## What you should do
From the records below, set down exactly the lines starting with the line that contains "Calculations on rhombohedral" and going on through the line that contains "With PBE+SOC, we". Nothing else is wanted.

## Data in this exercise
Calculated properties

With PBE, we obtain for orthorhombic CoSnO2 (Pmmm, No. 47) a volume per atom of 12.8 Å3/atom.

Calculations on CuO (P42/mmc) (+0.8% biaxial strain in the (001) plane) with r2SCAN yield a volume per atom of 10.9 Å3/atom. Experiment gives unstrained CuO (C2/c) a volume of 10.13 Å³/atom (diffraction).

Calculations on rhombohedral Hf8O13 (R-3, No. 148) (+1.6% biaxial strain in the (10-10) plane) with PBE yield a volume per atom of 14.4 Å3/atom.

With PBE, we obtain for MnCoNiGe (F-43m) a volume per atom of 12.1 Å3/atom.

With PBE+SOC, we obtain for cubic YInCs2Br6 (Fm-3m, No. 225) a volume per atom of 43.0 Å3/atom.

With PBEsol, we obtain for face-centered cubic tantalum a volume per atom of 18.2 Å3/atom. Experiment gives Ta (P-421m) a volume of 18.44 Å³/atom (295 K, diffraction).

Calculations on indium phosphide (InP) (-3% biaxial strain in the (001) plane) with PBEsol yield a volume per atom of 24.6 Å3/atom. When unstrained InP (F-43m) is measured, the volume is 25.03 Å³/atom (diffraction).

With PET-OMAD-S (machine-learned potential), we obtain for monoclinic Cd3SeTe2 (C2, No. 5) a volume per atom of 28.5 Å3/atom.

## Solution for this problem
Calculations on rhombohedral Hf8O13 (R-3, No. 148) (+1.6% biaxial strain in the (10-10) plane) with PBE yield a volume per atom of 14.4 Å3/atom.

With PBE, we obtain for MnCoNiGe (F-43m) a volume per atom of 12.1 Å3/atom.

With PBE+SOC, we obtain for cubic YInCs2Br6 (Fm-3m, No. 225) a volume per atom of 43.0 Å3/atom.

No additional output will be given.